Squaring an n digit number may be faster than multiplying two random n digit numbers. Googling I found this article. It is about arbitrary precision arithmetic but it may be relevant to what your asking. In it the authors say this:
In squaring a large integer, i.e. X^2 = (xn-1, xn-2, ... , x1, x0)^2 many cross-product terms of the form xi * xj and xj * xi are equivalent. They need to be computed only once and then left shifted in order to be doubled. An n-digit squaring operation is performed using only (n^2 + n)/2 single-precision multiplications.
I believe you may be referring to exponentiation by squaring . This technique isn't used for multiplying, but for raising to a power x^n, where n may be large. Rather than multiply x times itself N times, one performs a series of squaring and adding operations which can be mapped to the binary representation of N. The number of multiplication operations (which are more expensive than additions for large numbers) is reduced from N to log(N) with respect to the naive exponentiation algorithm.
I would want to solve the problem by N bit multiplication for a number
A the bits be A(n-1)A(n-2)........A(1)A(0).
B the bits be B(n-1)B(n-2)........B(1)B(0).

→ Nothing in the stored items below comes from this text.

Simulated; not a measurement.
{"formula": "GeSi2Se6", "space_group": "C2/c", "property": "Bader charges", "method": {"name": "r²SCAN+rVV10, with Bader's analysis of the density", "program": "our DFT code", "known_error": "In our tests on over 100 crystals, our DFT code's and VASP's mean charges of an element differed by 0.01 e in the median, and by about 0.3 e at most, in perchlorates, where our DFT code's match a calculation with all the electrons."}, "notes": ["Sites are numbered by element in the order of the structure's list, and are given only where an element's atoms differ by 0.05 e or more.", "A Bader charge is not an oxidation state: in a salt it's usually smaller, and in an alloy it also counts how the atoms share the space.", "Our own script averages the atoms' charges, and gives any maximum of the density on a bond between two like atoms of a non-metal or metalloid to those atoms.", "The remaining notes are on the crystal's structure and ground state.", "The gap in r²SCAN+rVV10 is typically 20 to 30% too narrow, by our tests."], "structure": {"cell": {"a": 13.067, "b": 13.271, "c": 6.034, "beta": 116.63}, "sites": [["Ge", "4e", 0, 0.2022, 0.25], ["Si", "8f", 0.2113, 0.4179, 0.3449], ["Se", "8f", 0.1038, 0.0911, 0.5918], ["Se", "8f", 0.1214, 0.2808, 0.1062], ["Se", "8f", 0.1524, 0.4294, 0.646]], "relaxed_in": "r²SCAN+rVV10", "starting_structure": "a calculated one from the Alexandria database"}, "values": {"mean_charges_e": {"Ge": 1.01, "Si": 2.18, "Se": -0.89}, "charges_of_unlike_sites_e": {"Se1": -0.82, "Se2": -0.78, "Se3": -1.09}, "mean_basin_volumes_Å3": {"Ge": 15.9, "Si": 8.7, "Se": 33.4}}, "ground_state": {"method": "r²SCAN+rVV10", "program": "our DFT code", "energy_above_hull_meV_per_atom": 54, "magnetic_order": "none"}, "run_times": {"this_property": ["Our DFT code, r²SCAN+rVV10 single point with Bader charges (18 atoms, 90 k-points): 22 s on 16 vCPUs (AMD EPYC)."]}}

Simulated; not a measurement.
{"formula": "Y3AuGa3", "space_group": "C2/m", "property": "plasma frequency and Fermi velocity", "method": {"name": "r²SCAN", "program": "The DFT code and BoltzTraP2 26.3.1", "known_error": "In our tests on 28 metals, its plasma frequencies missed the measured ones by 13% in the median and were mostly too high, most of all in the magnets Fe and FeSn, at 1.7 and 2.6 times the measured."}, "notes": ["BoltzTraP2 interpolated the bands from 507 irreducible k-points. The sums over the Fermi surface are at 300 K, without spin–orbit coupling. The plasma frequency is Drude's, unscreened. All electrons are taken to have one mean free path λ, which isn't calculated. Correlations that make electrons heavier are left out."], "structure": {"cell": {"a": 10.675, "b": 4.394, "c": 14.291, "beta": 110.1}, "sites": [["Y", "4i", 0.0399, 0, 0.3814], ["Y", "4i", 0.1038, 0, 0.9243], ["Y", "4i", 0.2393, 0, 0.2269], ["Au", "4i", 0.2496, 0, 0.6136], ["Ga", "4i", 0.3713, 0, 0.4598], ["Ga", "4i", 0.3909, 0, 0.9251], ["Ga", "4i", 0.4736, 0, 0.7735]], "relaxed_in": "r²SCAN", "starting_structure": "a calculated one from the Alexandria database"}, "values": {"plasma_frequency_eV": 2.36, "rms_fermi_velocity_1e5_m_per_s": 3.59, "resistivity_times_mean_free_path_1e-16_ohm_m2": 34.6, "lowest_plasma_frequency_eV": 1.69, "highest_plasma_frequency_eV": 3.1, "resistivity_times_mean_free_path_along_best_axis_1e-16_ohm_m2": 21.7, "resistivity_times_mean_free_path_along_worst_axis_1e-16_ohm_m2": 59.2}, "ground_state": {"method": "r²SCAN", "program": "dft", "energy_above_hull_meV_per_atom": 14, "magnetic_order": "none"}, "notes_on_the_results": {"notes": ["The plasma frequency is 3.10 eV along b, 2.05 at 9° from the normal to the bc plane and 1.69 at 9° from c, with a root mean square of 2.36. On their own k-mesh, these sums have 0.37 states per eV and atom at the Fermi level.", "The resistivity times λ is 21.7 × 10⁻¹⁶ Ω m² along b, 42.2 at 10° from the normal to the bc plane and 59.2 at 10° from c, with a harmonic mean of 34.6."]}, "run_times": {"this_property": ["r²SCAN single point with band energies, 5 runs (14 atoms, 144 k-points): from 16 s (bands at 82 k-points) to 42 s (bands at 320 k-points) on 16 vCPUs (AMD EPYC), summing to 2.7 min.", "BoltzTraP2, band interpolation and Boltzmann transport, 3 runs (14 atoms, 8 bands): from 3 s (82 irreducible k-points) to 4 s (507 irreducible k-points) on 4 vCPUs, summing to 10 s.", "Together these used 43 vCPU-minutes."]}}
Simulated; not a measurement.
{"formula": "CsB7O10(OH)2", "space_group": "C2/c", "property": "effective masses", "method": {"name": "r²SCAN without spin–orbit coupling or phonons, as the bare bands' conductivity masses, averaged over each edge's carriers at 300 K", "program": "The DFT code and BoltzTraP2 26.3.1", "known_error": "We have no test on bands as narrow as its holes', whose masses depend strongly on the functional, and whose real carriers often hop as small polarons, while in our tests the electrons' masses of 12 semiconductors were 8% off HSE06's."}, "notes": ["A carrier's mass is the harmonic mean over directions.", "The distance to the next band is the least at one k-point, among the states within 0.1 eV of the edge.", "A density-of-states mass gives the effective density of states at 300 K, and can lie under the conductivity mass where a band isn't parabolic.", "Coordinates of k are in the reciprocal axes of the conventional cell.", "The remaining notes are on the crystal's structure and ground state.", "The gap in r²SCAN is typically 20 to 30% too narrow, by our tests."], "values": {"electron_mass_mₑ": 0.57, "electron_masses_by_direction_mₑ": {"at 3° from a": 0.51, "along b": 0.52, "at 3° from the normal to the ab plane": 0.69}, "electron_density_of_states_mass_mₑ": 0.56, "effective_density_of_conduction_states_at_300_K_per_cm3": 1.1e+19, "conduction_bottom_at": "Γ", "distance_to_the_next_conduction_band_eV": 0.61, "hole_mass_mₑ": 13, "hole_masses_by_direction_mₑ": {"at 14° from the normal to the ab plane": 8.3, "along b": 14, "at 14° from a": 24}, "hole_density_of_states_mass_mₑ": 11, "effective_density_of_valence_states_at_300_K_per_cm3": 9.2e+20, "valence_top_at": "near k = (0, 0.33, 0)", "distance_to_the_next_valence_band_eV": 0.0}, "structure": {"cell": {"a": 9.111, "b": 9.582, "c": 11.967, "beta": 97.97}, "sites": [["Cs", "4e", 0, 0.1874, 0.25], ["H", "8f", 0.1438, 0.4619, 0.8083], ["B", "4e", 0, 0.7785, 0.25], ["B", "8f", 0.078, 0.1631, 0.9485], ["B", "8f", 0.1096, 0.3359, 0.5952], ["B", "8f", 0.2241, 0.4976, 0.4659], ["O", "8f", 0.0136, 0.2648, 0.5155], ["O", "8f", 0.0767, 0.134, 0.8389], ["O", "8f", 0.1109, 0.3135, 0.7069], ["O", "8f", 0.1321, 0.4718, 0.3686], ["O", "8f", 0.1665, 0.0967, 0.0351], ["O", "8f", 0.212, 0.4269, 0.5632]], "relaxed_in": "r²SCAN", "starting_structure": "a measured one from the Crystallography Open Database"}, "ground_state": {"method": "r²SCAN", "program": "dft", "energy_above_hull_meV_per_atom": 0, "magnetic_order": "none"}, "run_times": {"this_property": ["r²SCAN single point with band energies, 5 runs (44 atoms, 18 k-points): from 12 s (bands at 39 k-points) to 61 s (bands at 320 k-points) on 16 vCPUs (AMD EPYC), summing to 3.4 min.", "r²SCAN single point with band energies (44 atoms, 18 k-points, bands at 1 k-point): 15 s on 4 vCPUs (AMD EPYC).", "BoltzTraP2, band interpolation and Boltzmann transport (44 atoms, 10 bands, 323 irreducible k-points): 6 s on 4 vCPUs (AMD EPYC).", "Together these used 56 vCPU-minutes."]}}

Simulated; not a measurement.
{"formula": "Mo4InAlC2", "space_group": "P-6m2", "property": "orbital make-up of the electronic states", "method": {"name": "r²SCAN, with Löwdin's projections of the states", "program": "our DFT code", "known_error": "In our tests on 61 crystals, our DFT code and VASP agreed within 0.05 eV on a centre and 1 point on a share nine times in ten, but another choice of orbitals often changes a share by 10 to 60% of itself, and typically moves a centre by 0.1 eV, or by 0.3 for an early metal's d and 0.7 for a metal's p."}, "notes": ["Our DFT code projects the states on free atoms' orbitals, made orthogonal by Löwdin's method, and our own script averages over energy, so counts and shares are approximate.", "A shell's centre is the mean energy of the middle 80% of its filled states, over all its element's atoms, and its marks are the means around their 10% and 90% points. Its count includes its share of the bonds, so a formally empty shell has one too.", "Energies are from the Fermi level, and states are counted down to −17 eV. A shell may have gaps between its marks, so its centre is a mean and needn't be a level. Weight in a distant band can pull a mark far out, and the centre too.", "Densities of states are of both spins, and are converged to about 5%, except beside narrow peaks and in dips. Those at the Fermi level are averaged over about 0.1 eV, so beside a steep edge they take in its tail.", "The rest of the states lies in shells that aren't named, such as most elements' outer s, or in no orbital, as between the atoms. Most metals' empty p shells aren't projected on, so their neighbours' counts and shares take in part of that weight.", "These states are calculated without spin–orbit coupling, which would split In 5p."], "structure": {"cell": {"a": 3.058, "c": 13.705}, "sites": [["Mo", "2g", 0, 0, 0.3446], ["Mo", "2h", "1/3", "2/3", 0.1741], ["In", "1a", 0, 0, 0], ["Al", "1d", "1/3", "2/3", 0.5], ["C", "2i", "2/3", "1/3", 0.2584]], "relaxed_in": "r²SCAN", "starting_structure": "a calculated one from the Open Quantum Materials Database"}, "values": {"filled_shells": {"Mo 4d": {"electrons_per_atom": 5.2, "centre_eV": -3.42, "lower_mark_eV": -7.7, "upper_mark_eV": -0.6}, "In 5s": {"electrons_per_atom": 1.0, "centre_eV": -6.56, "lower_mark_eV": -9.6, "upper_mark_eV": -3.1}, "In 5p": {"electrons_per_atom": 2.1, "centre_eV": -4.06, "lower_mark_eV": -8.3, "upper_mark_eV": -1.7}, "Al 3p": {"electrons_per_atom": 2.1, "centre_eV": -3.62, "lower_mark_eV": -7.3, "upper_mark_eV": -1.6}, "C 2p": {"electrons_per_atom": 3.1, "centre_eV": -5.73, "lower_mark_eV": -7.1, "upper_mark_eV": -3.9}}, "states_at_the_fermi_level_per_eV_per_atom": 0.53, "mean_states_per_eV_per_atom_in_ranges_from_the_fermi_level": {"−1.5 to 0 eV": 0.47, "−0.3 to 0 eV": 0.52, "0 to 0.3 eV": 0.55, "0 to 1.5 eV": 0.73}, "shares_at_the_fermi_level_percent": {"Mo 4d": 80, "C 2p": 5, "In 5p": 4, "In 5s": 3, "Al 3p": 3, "the rest": 4}, "states_at_the_fermi_level_per_eV_per_atom_of_its_element": {"Mo 4d": 0.85, "In 5s": 0.14, "In 5p": 0.16, "Al 3p": 0.14, "C 2p": 0.12}}, "ground_state": {"method": "r²SCAN", "program": "our DFT code", "energy_above_hull_meV_per_atom": 96, "magnetic_order": "none"}, "notes_on_the_results": {"notes": ["Within 1.5 eV of the Fermi level the density of states, per eV and atom and averaged over about 0.1 eV, is highest (1.09) at +1.10 eV. Within 1.5 eV of the Fermi level it is lowest (0.31) at the lower end of that range."]}, "run_times": {"this_property": ["Our DFT code, r²SCAN single point with density of states (8 atoms, 507 k-points, 3,125-point k-mesh for the density of states): 76 s on 4 vCPUs (Intel Xeon)."]}}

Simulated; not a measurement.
{"formula": "Ba3ZnIn", "space_group": "Cmcm", "property": "magnetic ground state among collinear orders", "method": {"name": "r²SCAN+rVV10", "program": "dft", "known_error": "On metals with no moment on V to Ni or in an f shell in our tests, it told rightly whether a magnet has a net moment or is an antiferromagnet in 4 of 7, gave moments to 7 of 18 that have no magnetic order, and made weak magnets' moments several times too large. Its competing phases and elements may have used any of our builds. Put on one zero, their energies agreed within 0.13 meV per atom in nine of ten, but about one magnetic run in fifty ended in another state."}, "structure": {"cell": {"a": 5.942, "b": 23.329, "c": 5.938}, "sites": [["Ba", "4c", 0, 0.0781, 0.25], ["Ba", "4c", 0, 0.2493, 0.25], ["Ba", "4c", 0, 0.4196, 0.25], ["Zn", "4c", 0, 0.6599, 0.25], ["In", "4c", 0, 0.8395, 0.25]], "relaxed_in": "r²SCAN+rVV10", "starting_structure": "a calculated one from the Alexandria database"}, "values": {"magnetic_order": "none", "kind_of_order_is_decided_in_this_method": true, "net_moment_μB_per_formula_unit": 0.0}, "ground_state": {"method": "r²SCAN+rVV10", "program": "dft", "energy_above_hull_meV_per_atom": 37}, "notes_on_the_results": {"notes": ["Weak moments appear on a coarse mesh of k-points, but not on the finest."]}}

for the square of number A the unique multiplication bits generated will be for A(0)->A(0)....A(n-1) A(1)->A(1)....A(n-1) and so on so the total operations will be
OP = n + n-1 + n-2 ....... + 1 Therefore OP = n^2+n/2; so the Asymptotic notation will be O(n^2)
and for multiplication of A and B n^2 unique multiplications will be generated so the Asymptotic notation will be O(n^2)
Like others have pointed out, squaring can only be about 1.5X or 2X faster than regular multiplication between arbitrary numbers. Where does the computational advantage come from? It's symmetry. Let's calculate the square of 1011
and try to spot a pattern that we can exploit. u0:u3
represent the bits in the number from the most significant to the least significant.
1011 // u3 * u0 : u3 * u1 : u3 * u2 : u3 * u3
1011 // u2 * u0 : u2 * u1 : u2 * u2 : u2 * u3
0000 // u1 * u0 : u1 * u1 : u1 * u2 : u1 * u3
1011 // u0 * u0 : u0 * u1 : u0 * u2 : u0 * u3
If you consider the elements ui * ui
for i=0, 1, ..., 4
to form the diagonal and ignore them, you'll see that the elements ui * uj
for i ≠ j
are repeated twice.
Therefore, all you need to do is calculate the product sum for elements below the diagonal and double it, with a left shift. You'd finally add the diagonal elements. Now you can see where the 2X speed up comes from. In practice, the speed-up is about 1.5X because of the diagonal and extra operations.